• EXERCISE
Set down the records again. Every word and mark must match exactly.

• EXERCISE DATA
- - - - - - -
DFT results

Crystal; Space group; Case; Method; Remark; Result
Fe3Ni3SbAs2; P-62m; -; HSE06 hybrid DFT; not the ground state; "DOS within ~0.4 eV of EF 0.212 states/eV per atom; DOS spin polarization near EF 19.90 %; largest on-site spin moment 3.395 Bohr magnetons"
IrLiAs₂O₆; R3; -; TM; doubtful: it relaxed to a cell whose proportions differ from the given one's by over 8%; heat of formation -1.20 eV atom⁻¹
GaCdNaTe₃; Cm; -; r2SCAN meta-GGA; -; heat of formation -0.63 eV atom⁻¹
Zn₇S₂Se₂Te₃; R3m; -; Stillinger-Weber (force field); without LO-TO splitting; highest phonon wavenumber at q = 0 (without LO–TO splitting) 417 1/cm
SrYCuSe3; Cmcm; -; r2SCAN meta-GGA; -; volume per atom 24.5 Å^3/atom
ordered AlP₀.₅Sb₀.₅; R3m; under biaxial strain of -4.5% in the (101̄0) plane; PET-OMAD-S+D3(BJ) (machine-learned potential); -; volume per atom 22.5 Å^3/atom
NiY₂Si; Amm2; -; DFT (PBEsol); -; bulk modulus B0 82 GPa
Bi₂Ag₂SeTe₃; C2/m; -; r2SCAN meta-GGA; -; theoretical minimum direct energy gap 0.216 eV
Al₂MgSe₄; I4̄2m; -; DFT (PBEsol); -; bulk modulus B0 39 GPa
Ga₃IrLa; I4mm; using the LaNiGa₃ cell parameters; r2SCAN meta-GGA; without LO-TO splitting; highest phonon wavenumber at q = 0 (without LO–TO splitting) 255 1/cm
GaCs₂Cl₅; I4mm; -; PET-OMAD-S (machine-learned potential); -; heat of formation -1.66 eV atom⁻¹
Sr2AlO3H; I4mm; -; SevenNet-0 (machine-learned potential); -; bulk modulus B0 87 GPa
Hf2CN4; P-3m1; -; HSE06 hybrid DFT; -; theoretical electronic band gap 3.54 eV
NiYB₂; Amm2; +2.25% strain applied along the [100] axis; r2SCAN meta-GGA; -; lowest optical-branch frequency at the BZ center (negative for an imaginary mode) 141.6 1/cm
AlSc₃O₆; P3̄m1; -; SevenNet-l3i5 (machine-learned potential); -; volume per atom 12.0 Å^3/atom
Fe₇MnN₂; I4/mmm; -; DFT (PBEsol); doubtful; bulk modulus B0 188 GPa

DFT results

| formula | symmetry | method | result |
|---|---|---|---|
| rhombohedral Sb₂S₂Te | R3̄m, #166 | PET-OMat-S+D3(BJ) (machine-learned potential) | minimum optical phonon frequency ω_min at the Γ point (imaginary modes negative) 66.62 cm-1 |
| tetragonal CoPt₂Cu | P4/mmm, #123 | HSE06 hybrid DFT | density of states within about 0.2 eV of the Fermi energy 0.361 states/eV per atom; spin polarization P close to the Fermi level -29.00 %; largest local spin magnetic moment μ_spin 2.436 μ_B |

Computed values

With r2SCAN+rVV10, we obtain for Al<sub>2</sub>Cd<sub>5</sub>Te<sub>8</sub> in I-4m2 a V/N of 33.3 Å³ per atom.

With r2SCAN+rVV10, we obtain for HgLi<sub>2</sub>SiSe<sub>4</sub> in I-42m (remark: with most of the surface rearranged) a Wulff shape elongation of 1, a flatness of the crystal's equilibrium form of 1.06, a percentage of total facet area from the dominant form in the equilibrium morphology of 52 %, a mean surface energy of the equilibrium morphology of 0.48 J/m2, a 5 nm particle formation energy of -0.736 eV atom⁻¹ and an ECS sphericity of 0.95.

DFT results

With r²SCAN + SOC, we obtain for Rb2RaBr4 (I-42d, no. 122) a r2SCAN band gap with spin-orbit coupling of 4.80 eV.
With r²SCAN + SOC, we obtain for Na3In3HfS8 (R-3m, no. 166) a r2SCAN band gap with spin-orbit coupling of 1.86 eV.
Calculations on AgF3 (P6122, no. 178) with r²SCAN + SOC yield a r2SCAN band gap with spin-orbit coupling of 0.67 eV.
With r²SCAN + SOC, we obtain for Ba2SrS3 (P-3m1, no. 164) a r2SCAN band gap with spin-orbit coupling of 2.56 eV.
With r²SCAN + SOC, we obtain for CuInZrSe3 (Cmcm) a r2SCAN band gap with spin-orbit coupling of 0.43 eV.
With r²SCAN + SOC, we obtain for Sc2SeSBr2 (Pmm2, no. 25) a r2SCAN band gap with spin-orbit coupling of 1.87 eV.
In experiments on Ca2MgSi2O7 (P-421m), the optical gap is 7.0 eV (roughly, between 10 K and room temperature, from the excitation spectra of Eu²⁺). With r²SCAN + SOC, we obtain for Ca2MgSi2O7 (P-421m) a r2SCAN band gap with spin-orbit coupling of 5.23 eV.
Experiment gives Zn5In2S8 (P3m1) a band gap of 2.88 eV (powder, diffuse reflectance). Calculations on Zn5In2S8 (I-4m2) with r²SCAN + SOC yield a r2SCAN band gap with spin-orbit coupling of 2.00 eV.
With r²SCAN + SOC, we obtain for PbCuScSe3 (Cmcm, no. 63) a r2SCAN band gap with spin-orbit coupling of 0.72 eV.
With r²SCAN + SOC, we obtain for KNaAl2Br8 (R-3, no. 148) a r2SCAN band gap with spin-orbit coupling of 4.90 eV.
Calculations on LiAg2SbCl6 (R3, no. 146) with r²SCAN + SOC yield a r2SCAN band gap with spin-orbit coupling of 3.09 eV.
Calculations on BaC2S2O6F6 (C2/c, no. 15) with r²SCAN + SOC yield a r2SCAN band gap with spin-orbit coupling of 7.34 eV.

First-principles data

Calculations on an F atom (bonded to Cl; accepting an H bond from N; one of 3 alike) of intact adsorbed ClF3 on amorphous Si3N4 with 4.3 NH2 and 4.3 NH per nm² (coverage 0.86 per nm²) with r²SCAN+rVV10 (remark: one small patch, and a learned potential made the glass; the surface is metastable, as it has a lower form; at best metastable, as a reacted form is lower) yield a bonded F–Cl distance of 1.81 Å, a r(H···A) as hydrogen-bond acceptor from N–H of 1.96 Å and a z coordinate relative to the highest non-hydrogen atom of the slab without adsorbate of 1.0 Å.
- - - - - - -
• ANSWER TO THE PROBLEM
DFT results

Crystal; Space group; Case; Method; Remark; Result
Fe3Ni3SbAs2; P-62m; -; HSE06 hybrid DFT; not the ground state; "DOS within ~0.4 eV of EF 0.212 states/eV per atom; DOS spin polarization near EF 19.90 %; largest on-site spin moment 3.395 Bohr magnetons"
IrLiAs₂O₆; R3; -; TM; doubtful: it relaxed to a cell whose proportions differ from the given one's by over 8%; heat of formation -1.20 eV atom⁻¹
GaCdNaTe₃; Cm; -; r2SCAN meta-GGA; -; heat of formation -0.63 eV atom⁻¹
Zn₇S₂Se₂Te₃; R3m; -; Stillinger-Weber (force field); without LO-TO splitting; highest phonon wavenumber at q = 0 (without LO–TO splitting) 417 1/cm
SrYCuSe3; Cmcm; -; r2SCAN meta-GGA; -; volume per atom 24.5 Å^3/atom
ordered AlP₀.₅Sb₀.₅; R3m; under biaxial strain of -4.5% in the (101̄0) plane; PET-OMAD-S+D3(BJ) (machine-learned potential); -; volume per atom 22.5 Å^3/atom
NiY₂Si; Amm2; -; DFT (PBEsol); -; bulk modulus B0 82 GPa
Bi₂Ag₂SeTe₃; C2/m; -; r2SCAN meta-GGA; -; theoretical minimum direct energy gap 0.216 eV
Al₂MgSe₄; I4̄2m; -; DFT (PBEsol); -; bulk modulus B0 39 GPa
Ga₃IrLa; I4mm; using the LaNiGa₃ cell parameters; r2SCAN meta-GGA; without LO-TO splitting; highest phonon wavenumber at q = 0 (without LO–TO splitting) 255 1/cm
GaCs₂Cl₅; I4mm; -; PET-OMAD-S (machine-learned potential); -; heat of formation -1.66 eV atom⁻¹
Sr2AlO3H; I4mm; -; SevenNet-0 (machine-learned potential); -; bulk modulus B0 87 GPa
Hf2CN4; P-3m1; -; HSE06 hybrid DFT; -; theoretical electronic band gap 3.54 eV
NiYB₂; Amm2; +2.25% strain applied along the [100] axis; r2SCAN meta-GGA; -; lowest optical-branch frequency at the BZ center (negative for an imaginary mode) 141.6 1/cm
AlSc₃O₆; P3̄m1; -; SevenNet-l3i5 (machine-learned potential); -; volume per atom 12.0 Å^3/atom
Fe₇MnN₂; I4/mmm; -; DFT (PBEsol); doubtful; bulk modulus B0 188 GPa

DFT results

| formula | symmetry | method | result |
|---|---|---|---|
| rhombohedral Sb₂S₂Te | R3̄m, #166 | PET-OMat-S+D3(BJ) (machine-learned potential) | minimum optical phonon frequency ω_min at the Γ point (imaginary modes negative) 66.62 cm-1 |
| tetragonal CoPt₂Cu | P4/mmm, #123 | HSE06 hybrid DFT | density of states within about 0.2 eV of the Fermi energy 0.361 states/eV per atom; spin polarization P close to the Fermi level -29.00 %; largest local spin magnetic moment μ_spin 2.436 μ_B |

Computed values

With r2SCAN+rVV10, we obtain for Al<sub>2</sub>Cd<sub>5</sub>Te<sub>8</sub> in I-4m2 a V/N of 33.3 Å³ per atom.

With r2SCAN+rVV10, we obtain for HgLi<sub>2</sub>SiSe<sub>4</sub> in I-42m (remark: with most of the surface rearranged) a Wulff shape elongation of 1, a flatness of the crystal's equilibrium form of 1.06, a percentage of total facet area from the dominant form in the equilibrium morphology of 52 %, a mean surface energy of the equilibrium morphology of 0.48 J/m2, a 5 nm particle formation energy of -0.736 eV atom⁻¹ and an ECS sphericity of 0.95.

DFT results

With r²SCAN + SOC, we obtain for Rb2RaBr4 (I-42d, no. 122) a r2SCAN band gap with spin-orbit coupling of 4.80 eV.
With r²SCAN + SOC, we obtain for Na3In3HfS8 (R-3m, no. 166) a r2SCAN band gap with spin-orbit coupling of 1.86 eV.
Calculations on AgF3 (P6122, no. 178) with r²SCAN + SOC yield a r2SCAN band gap with spin-orbit coupling of 0.67 eV.
With r²SCAN + SOC, we obtain for Ba2SrS3 (P-3m1, no. 164) a r2SCAN band gap with spin-orbit coupling of 2.56 eV.
With r²SCAN + SOC, we obtain for CuInZrSe3 (Cmcm) a r2SCAN band gap with spin-orbit coupling of 0.43 eV.
With r²SCAN + SOC, we obtain for Sc2SeSBr2 (Pmm2, no. 25) a r2SCAN band gap with spin-orbit coupling of 1.87 eV.
In experiments on Ca2MgSi2O7 (P-421m), the optical gap is 7.0 eV (roughly, between 10 K and room temperature, from the excitation spectra of Eu²⁺). With r²SCAN + SOC, we obtain for Ca2MgSi2O7 (P-421m) a r2SCAN band gap with spin-orbit coupling of 5.23 eV.
Experiment gives Zn5In2S8 (P3m1) a band gap of 2.88 eV (powder, diffuse reflectance). Calculations on Zn5In2S8 (I-4m2) with r²SCAN + SOC yield a r2SCAN band gap with spin-orbit coupling of 2.00 eV.
With r²SCAN + SOC, we obtain for PbCuScSe3 (Cmcm, no. 63) a r2SCAN band gap with spin-orbit coupling of 0.72 eV.
With r²SCAN + SOC, we obtain for KNaAl2Br8 (R-3, no. 148) a r2SCAN band gap with spin-orbit coupling of 4.90 eV.
Calculations on LiAg2SbCl6 (R3, no. 146) with r²SCAN + SOC yield a r2SCAN band gap with spin-orbit coupling of 3.09 eV.
Calculations on BaC2S2O6F6 (C2/c, no. 15) with r²SCAN + SOC yield a r2SCAN band gap with spin-orbit coupling of 7.34 eV.

First-principles data

Calculations on an F atom (bonded to Cl; accepting an H bond from N; one of 3 alike) of intact adsorbed ClF3 on amorphous Si3N4 with 4.3 NH2 and 4.3 NH per nm² (coverage 0.86 per nm²) with r²SCAN+rVV10 (remark: one small patch, and a learned potential made the glass; the surface is metastable, as it has a lower form; at best metastable, as a reacted form is lower) yield a bonded F–Cl distance of 1.81 Å, a r(H···A) as hydrogen-bond acceptor from N–H of 1.96 Å and a z coordinate relative to the highest non-hydrogen atom of the slab without adsorbate of 1.0 Å.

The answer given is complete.